Before leaving the house for school or anywhere, there was skirt length, cleavage check, and even a tightness check
It was a constant battle back then. She swore that I was being a tyrant, but I didn't care too much. I had no intention or desire to send my daughter out among ravenous wolves adorned like a juicy steak. These days however I find it hard to keep from laughing when I talk to Little, (who's now 26 years old,) on the phone, and hear her telling me of conversations she's had with her younger cousins and some of the young girls she mentors. I guess it took a while but the message has begun sinking in.
Back when Little was a teenager, my wife and I seemed to be the weirdos. We actually took interest in how our daughter was dressing, and we gave less than a care what every one else was wearing. Our daughter knew that using the "everyone else is__________" phrase would always fall upon deaf ears where my wife and I were concerned; however these days it would seem that every one is taking their fashion cues from the media, and what "everyone else" is doing.. More and more I have been seeing younger and younger girls being dressed in provocative and sexy clothing.
It's natural for young kids to want to look and act older, that's just a part of growing up. However our current fashion trends have young kids wanting to dress and look like the sexy celebrities they see and emulate. To make matters worse, there are plenty of people who see that there is big financial gain in providing these way too risque fashions for young girls.
In no way whatsoever do I find sexy or revealing attire on a young girl cute, and I don't think that I am the only adult who feels this way. What's the big deal you may ask, the big deal is that these young girls are being over sexualized! It should be common sense that dressing sexy leads to acting sexy.

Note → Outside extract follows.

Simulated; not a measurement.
{"formula": "RbSnP2S7", "space_group": "C2", "property": "relaxed structure and formation energy", "method": {"name": "r²SCAN+rVV10", "program": "dft"}, "notes": ["A learned potential took the relaxation's first steps, and DFT finished it. No distortion of lower symmetry was looked for, except any that an order of spins or orbitals brings, so the crystal may be unstable against one.", "The values with spin–orbit coupling rest on a further run, with no atom moved and the spins started along c. All the others leave it out.", "The hull is built from a list of measured and predicted phases of these elements, in the same method. Most of those were relaxed by a learned potential and then loosely by DFT, which in a few left the potential's cell as it was.", "A label such as S1 counts that element's sites, in the structure's order.", "Our list of phases has no other structure of this formula, so none was compared.", "Its gap is called direct or indirect in the zone of the magnetic cell, which is twice as large as the crystal's primitive cell and folds its bands.", "r²SCAN+rVV10 can choose the wrong magnetic order, or give one to a crystal that really has none."], "caution": "Some of these results are doubtful; see the notes after them.", "structure": {"cell": {"a": 8.852, "b": 10.077, "c": 6.363, "beta": 98.4}, "sites": [["Rb", "2a", 0, 0, 0], ["Sn", "2b", 0, 0.6102, 0.5], ["P", "4c", 0.1931, 0.2663, 0.5943], ["S", "2b", 0, 0.139, 0.5], ["S", "4c", 0.1333, 0.4223, 0.7632], ["S", "4c", 0.1729, 0.6498, 0.1946], ["S", "4c", 0.2083, 0.7997, 0.6666]], "relaxed_in": "r²SCAN+rVV10", "before_relaxation": {"source": "a calculated one from the Alexandria database", "space_group": "C2", "cell": {"a": 9.01, "b": 10.328, "c": 6.992, "beta": 103.16}, "sites": [["Rb", "2a", 0, 0, 0], ["Sn", "2b", 0, 0.5008, 0.5], ["P", "4c", 0.2015, 0.1585, 0.5869], ["S", "2b", 0, 0.0386, 0.5], ["S", "4c", 0.1577, 0.3138, 0.7443], ["S", "4c", 0.16, 0.5396, 0.2194], ["S", "4c", 0.2142, 0.6899, 0.6542]]}}, "values": {"formation_energy_eV_per_atom": -0.551, "energy_above_hull_meV_per_atom": 45, "cohesive_energy_eV_per_atom": 3.54, "band_gap_eV": 0.09, "gap_is_direct": false, "least_direct_gap_eV": 0.29, "density_g_per_cm3": 2.9, "volume_Å3_per_atom": 25.52, "magnetic_order": "antiferromagnetic", "kind_of_order_is_decided_in_this_method": true, "net_moment_μB_per_formula_unit": 0.0, "formation_energy_with_spin_orbit_eV_per_atom": -0.549, "band_gap_with_spin_orbit_eV": 0.08, "dimensions_of_bonding": 3, "is_polar": true, "nearest_neighbours_Å": {"P–S": 2.01, "Sn–S": 2.67, "Rb–S": 3.46}, "neighbours": {"Rb": "10 S at 3.46 to 3.97 Å [2 more S at 4.32 Å]", "Sn": "6 S (2 at 2.67, 2 at 2.68 and 2 at 2.76 Å) [SnS₆ octahedron, angles 76 to 108°]", "P": "4 S at 2.01 to 2.15 Å", "S1": "2 P at 2.15 Å (107° apart) and 2 Rb at 3.48 Å", "S2 and S4": "1 P at 2.01 to 2.02 Å, 1 Sn at 2.68 to 2.76 Å (P–S–Sn 85 to 110°) and 1 Rb at 3.46 to 3.62 Å", "S3": "1 P at 2.03 Å, 1 Sn at 2.67 Å (P–S–Sn 87°) and 2 Rb at 3.64 and 3.97 Å"}, "shortest_distances_of_other_pairs_Å": {"Rb–P": 4.19}, "lowest_mixture_of_other_formulas": [{"formula": "Rb2P2S6", "space_group": "Immm", "share_of_atoms": 0.455, "formation_energy_eV_per_atom": -0.821, "structure_is_from": "the Materials Project"}, {"formula": "SnP2S6", "space_group": "R3", "share_of_atoms": 0.409, "formation_energy_eV_per_atom": -0.373, "structure_is_from": "the Materials Project"}, {"formula": "SnS2", "space_group": "P-3m1", "share_of_atoms": 0.136, "formation_energy_eV_per_atom": -0.521, "structure_is_from": "the Materials Project"}], "energy_above_that_mixture_meV_per_atom": 45}, "notes_on_the_results": {"notes": ["The crystal's relaxation moved far from the starting structure.", "Through its 6 S, Sn shares edges with 2 P, and corners with 2 P. Through its 4 S, P shares an edge with 1 Sn, and corners with 1 Sn and 1 P (P–S–P 107°). That count leaves out Rb.", "The formation energy is relative to bcc Rb, grey Sn, black P (measured enthalpies usually start from red P or else from white P, which lies higher) and orthorhombic S₈.", "Spin–orbit coupling changes the gap by at most a third, and on average narrows the direct gaps by under a third of the least one, so the bands are taken not to be inverted by it.", "In r²SCAN+rVV10, a gap as narrow as this crystal's is often half the real one, or less."], "on_the_method": {"known_error": "On compounds with a large volume per atom in our tests, it missed measured formation enthalpies by 0.06 eV per atom and volumes by 1.7% on average. Its competing phases and elements may have used any of our builds. Put on one zero, their energies agreed within 0.13 meV per atom in nine of ten, but about one magnetic run in fifty ended in another state."}}, "run_times": {"relaxation_and_ground_state": ["The learned potential PET-MAD, first guess at the structure, which DFT may not use (11 atoms): 10 s on 4 vCPUs (AMD EPYC).", "r²SCAN+rVV10 single point, 2 runs (11 atoms): 19 s (120 k-points, light settings) and 29 s (36 k-points, spin-polarised) on 4 vCPUs (Intel Xeon).", "r²SCAN+rVV10 single point, 14 runs (spin-polarised): from 7 s (11 atoms, 128 k-points, light settings) to 85 s (22 atoms, 192 k-points) on 16 vCPUs, summing to 6.6 min.", "r²SCAN+rVV10 relaxation, 3 runs (spin-polarised): from 25 s (11 atoms, 150 k-points, 2 steps) to 91 s (11 atoms, 147 k-points, 10 steps) on 16 vCPUs (Intel Xeon), summing to 2.7 min.", "r²SCAN+rVV10 single point with band energies, 3 runs (22 atoms, spin-polarised): from 25 s (24 k-points, bands at 12 k-points) to 2.2 min (192 k-points, bands at 70 k-points) on 16 vCPUs (Intel Xeon), summing to 4.3 min.", "r²SCAN+rVV10+SOC single point with band energies, 2 runs (22 atoms, 24 k-points): 46 s (bands at 12 k-points) and 74 s (with a search for the band edges over many further k-points) on 16 vCPUs (Intel Xeon).", "Together these used 4.2 vCPU-hours."]}}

I would go as far to say that dressing young girls up in sexy attire (extremely short skirts, revealing attire) is the equivalent of giving a young kid a gun, neither of them truly understands the responsibility that comes along with it.
Out of curiosity I posed this topic as a a question on Yahoo Answers to see if I was the only person who felt that we are dressing young girls too sexy too soon. I expected that people close to my age range would think so, but I was surprised to hear from a few teenagers, who felt that a line was being crossed with some of the revealing fashions being worn by young girls these days.
Here are some of the responses I received:
Response 1:Yes! I'm 15 and I don't dress too sexy. Because if I did, it might bring older men to thinking about some nasty and inappropriate stuff and for the boys my age ... well, I try to spare them their, um, "thoughts" about stuff that they're just learning to control. I find it extremely annoying how all the clothes for my age are skin-tight and showy. I'm constantly layering things or wearing little jackets over things for the sake of covering up. Then if I try to find something that's not skin-tight, it looks like I'm wearing grandma clothes! Bathing suits are the worst though. Bikinis have the cute style, tankinis have the cut I want. Meaning, I can never find a cute takini with a non-bikini bottom and showy top. My brother (5 at the time I think) was with us looking for bathing suits and he said, "is that underwear?" he said it so innocently and it was funny. But it's also sad that when we go swimming, it's suddenly ok to wear "underwear" well, in the pool. So my bottom line is: I'm extremely frustrated by the clothing out there.
Response 2:YESSSSSSSSSSSS
girls are dressing way to old
but what choice do they have when company's make them in their sizes and parents dont put a stop to it.i also see adult women dress way to sexy.
i pick my son up from school and these moms and daughter look like they are on their way to work a brothelResponse #3:
I agree, we are. The media is also to blame. It frustrates me that little girls are worried about being "hot" when they should just be having fun and enjoying themselves and their childhood.
Kids should just be kids! Little girls shouldn't be wearing adult clothes, for example really short shorts and skirts, tube tops, 2piece swimsuits, anything revealing. It creeps me out when I see a 10 yr old wearing daisy dukes and a tubetop with eyeshadow and lipstick to boot. Things like that give me night mares about how it is going to be when I have kids and what my little girls and myself will have to go through. When the time comes I don't want my kids to hate me for doing what is best for them, simply because I won't let them dress sexy like all the other girls. I know I will be doing the right thing but it would be great if I could just avoid that argument all together. I am hoping that my parenting skills will teach them better than that to begin with so the argument can be avoided because that is one subject that I will not budge on.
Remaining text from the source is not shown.